Applied to JSDA, this approach gives the following benefits:

• No additional build steps: each module can be a standalone endpoint
• The code that runs is exactly the code you wrote — no messing with sourceMap bugs during debugging
• No issues with following standards (for example, ESM identifiers include file extensions — in TS this isn't mandatory)
• JSDoc is more convenient for commenting + allows automated documentation generation, which is what it was designed for anyway

But if that's not your thing — you can totally use TypeScript syntax, it's perfectly compatible with JSDA principles.

AI

When working with AI assistants in development, we face one problem that for some reason isn't talked about much yet. AI tends to reproduce popular approaches and patterns without deep analysis of their efficiency and applicability in a specific case. AI is still pretty bad at that simplification thing I mentioned earlier. React became too bloated and slow? Doesn't matter — AI will suggest using it simply because there are more code examples online. In this regard, AI behaves like a junior developer, unable to take responsibility for architectural decisions that require making choices. Meanwhile, AI itself globally needs token consumption optimization, and this could well be reflected in the technologies we use. The simplicity of our solutions, including reducing the entities we operate with, should positively influence this situation. That's why it's important to create new minimalistic patterns like JSDA, which should overall have a positive impact on the industry.

Tools

Until now, I've been talking about JSDA as a set of conventions and an architectural principle, without tying it to specific tools and not forcing anyone to use anything particular. Of course, for anyone to actually use all this, there needs to be an ecosystem of solutions that let you quickly spin up a project and get first results as fast as possible. That's exactly what I've been working on lately. I'd love to get the community involved and move forward — together.

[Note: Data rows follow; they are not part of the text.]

O interstitial in low-density amorphous InGaZnO4 (5.24 g/cm³), at a site where it rests at charge 0 as a peroxide ion, with O bonded to In at 2.18 Å, In at 2.21 Å, and O bonded to Ga at 1.96 Å, In at 2.22 Å; HSE06 (relaxed in HSE06) (remark: a learned potential made the glass; not checked against measurements, and a related check on crystals missed; the RPA puts such levels lower in energy; one site in one model); (−2/0) thermodynamic transition level below the conduction band edge: 1.38 eV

crystal, space group, theory, result
Ru11RhBa20O48, "Pm, No. 6", r2SCAN meta-GGA, dNN(Ru–O) 1.85 Å; dNN(Rh–O) 2.02 Å; dNN(Ba–O) 2.51 Å
Sn3Mg, "P6_3/mmc, No. 194", r2SCAN meta-GGA, unscreened intraband plasma energy 7.90 eV; lowest bare plasma energy over all polarisations 7.68 eV; lowest-energy plasmon 13.22 eV; plasmonic quality factor −ε1/ε2 at 633 nm 1.4; solar absorptance of an opaque sample 14 %; visible light transmittance of a 10 nm film 11 %
C13H11BrN2O3S, P21, r2SCAN+rVV10, dNN(O–S) 1.44 Å; dNN(C–Br) 1.90 Å
NpNaCsBr5, "C2/c, No. 15", r2SCAN+U, E above hull 49 meV per atom; ρ_calc 3.96 g cm⁻³
In3Se4, "P-43m, No. 215", r2SCAN+rVV10, E_form -0.57 eV/atom
InNi2CoB, "P4/mmm, No. 123", r2SCAN meta-GGA, ratio of absorption cross-section to particle volume for a small sphere suspended in water at wavelengths of 400 to 700 nm 21 μm²/μm³; ratio of absorption cross-section to particle volume for a small sphere suspended in water at wavelengths of 700 to 1350 nm 6.3 μm²/μm³
Pd6Ca2P3, "P-62m, No. 189", r2SCAN meta-GGA, bulk modulus K 121 GPa
RhRu2ScC, "P4/mmm, No. 123", r2SCAN meta-GGA, rigidity modulus 143 GPa; modulus of elasticity in tension 361 GPa; lateral contraction ratio ν 0.26; ρ_calc 9.01 g cm⁻³; incompressibility K 248 GPa; AU 0.17
Pu3Ba4LiO12, "C2/m, No. 12", HSE06 hybrid DFT, calculated minimum direct band gap 2.69 eV
PtSc3C4, "Immm, No. 71", r2SCAN meta-GGA, average Bader volume of Sc 9.6 Å^3; average Bader volume of Pt 17.5 Å^3; average Bader volume of C 12.0 Å^3
GaRhRu2Sc4, "R-3m, No. 166", r2SCAN meta-GGA, rigidity modulus 48.7 GPa; modulus of elasticity in tension 130 GPa; lateral contraction ratio ν 0.34; ρ_calc 6.83 g cm⁻³; incompressibility K 135 GPa; AU 0.37
PtIrY2C, "P4/mmm, No. 123", r2SCAN meta-GGA, imaginary part of the dielectric constant due to interband transitions at 0.5 eV 9.2; imaginary part of the dielectric constant due to interband transitions at 0.75 eV 13; imaginary part of the dielectric constant due to interband transitions at 1 eV 18; imaginary part of the dielectric constant due to interband transitions at 1.25 eV 17; imaginary part of the dielectric constant due to interband transitions at 1.5 eV 14; imaginary part of the dielectric constant due to interband transitions at 2 eV 14
Ir5Rh7, "Cmmm, No. 65", r2SCAN meta-GGA, unscreened intraband plasma energy 8.18 eV; lowest bare plasma energy over all polarisations 7.95 eV; plasmonic quality factor −ε1/ε2 at 633 nm 0.88; solar absorptance of an opaque sample 18 %; visible light transmittance of a 10 nm film 9 %; energy width ΔE of the hyperbolic window 0.00 eV
AlPb4Sb3O13, "R3m, No. 160", r2SCAN meta-GGA, dNN(Al–O) 1.94 Å; dNN(Sb–O) 1.95 Å; dNN(Pb–O) 2.27 Å
RhNb2Ta, "Ama2, No. 40", r2SCAN meta-GGA, ratio of absorption cross-section to particle volume for a small sphere suspended in water at wavelengths of 400 to 700 nm 9.2 μm²/μm³; ratio of absorption cross-section to particle volume for a small sphere suspended in water at wavelengths of 700 to 1350 nm 2.7 μm²/μm³
AlTiRu2, "P4/mmm, No. 123", r2SCAN meta-GGA, rigidity modulus 104 GPa; modulus of elasticity in tension 270 GPa; lateral contraction ratio ν 0.30; ρ_calc 8.30 g cm⁻³; incompressibility K 226 GPa; AU 0.27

Simulation summary

## Zn5Zr4Hf (P4/mmm), Ti substitutional on Hf, 1 in every 4 substituted
hybrid DFT (HSE06) results
computed gap between filled and empty levels: 0.000 eV

## VTi3O6 (Pm), neutral vacant O site (site 6 of 6), 30-atom host supercell, chemical potentials taken from the elemental phases
DFT-PBEsol results
formation energy: 5.8 eV

## Ti2Te(001) surface (I4/mmm), 13.1 Å thick
DFT-PBEsol results
work function: 4.0 eV

## Co, (0001) film, about 10 Å thick, with Ir for the outermost Co
WC results
magnetic moment: 1.0 μB per atom

## Pt2In3 (P-3m1)
hybrid DFT (HSE06) results
density of states within about 0.4 eV of the Fermi level: 0.189 states/eV per atom

## AlZn2AgS4 (I-42m), Cd substitutional on Zn, 1 in every 8 substituted
WC results
remark: doubtful: it includes the strain energy of another functional's geometry
substitution energy: 0.4 eV

## Zn2CdMg2Te5(100) surface (I-4m2), 8.9 Å thick
TM results
computed band gap: 2.0 eV

## Co4Rh(10-11) surface (R-3m), 8.8 Å thick
optB88-vdW results
density of states within about 0.2 eV of the Fermi level: 1.315 states/eV per atom
spin polarisation near the Fermi level: -52.04 %
largest spin moment on one atom: 1.925 μB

With LAK on r2SCAN geometries, we obtain for a Zn atom (bonded to 4 O; 3.24 Å from the defect) at an O vacancy holding one H (charge +1; as H on metal; the missing O was bonded to 1 In, 1 Ga and 1 Zn; nearest metals Zn at 1.9 Å, In at 2.1 Å, Ga at 2.7 Å, Zn at 3.4 Å and Zn at 3.4 Å) in a-InGaZnO4 at a low density of 5.53 g/cm³ (remark: such values missed their lab check; a learned potential made the glass; includes a lasting rearrangement of the glass) a nuclear quadrupole coupling constant C_Q of ⁶⁷Zn of 9.2 MHz.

Calculated properties

ordered Sr0.5Ca0.5Zn2P2 (C2/m) / DFT-r2SCAN / mean Ca–neighbor distance (6 nearest neighbors) 2.985 Å / mean Sr–neighbor distance (6 nearest neighbors) 3.015 Å
Ca3MgCdO5 (Imm2) / DFT-PBEsol / mean Ca–neighbor distance (6 nearest neighbors) 2.345 Å
CaMgSnPBr3 (Pmmm) / DFT-r2SCAN / mean Ca–neighbor distance (6 nearest neighbors) 2.896 Å
CaCdBi4O12 (Pm) / DFT-r2SCAN / mean Ca–neighbor distance (6 nearest neighbors) 2.373 Å / mean Cd–neighbor distance (6 nearest neighbors) 2.356 Å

Crystal & Symmetry & System & Functional & Electronic density of states near the Fermi level (within about 0.4 eV) [states/eV per atom] \\
\hline
Sc3Ni2Cu3 & P-62m & - & OFR2 & 0.709 \\
V3Mo2Pd & P4/mmm & neutral Pd vacancy, 24-atom cell & MVS & 0.913 \\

Here's what we have at the moment:

• JSDA Manifest – concept description
• JSDA-Kit – isomorphic toolkit for working with the JSDA stack
• Symbiote.js – library for efficient work with Web Components, enabling very flexible HTML handling
• JSDA repository template for quick start

Of everything listed, Symbiote.js is the most "mature" project—the rest is in active development, but you can try it out right now.

Also, we are working on a specialized CDN that, in addition to preliminary bundling and minification of modules, will automatically issue ready files in the final format (HTML, CSS, SVG, Markdown, JSON and so on).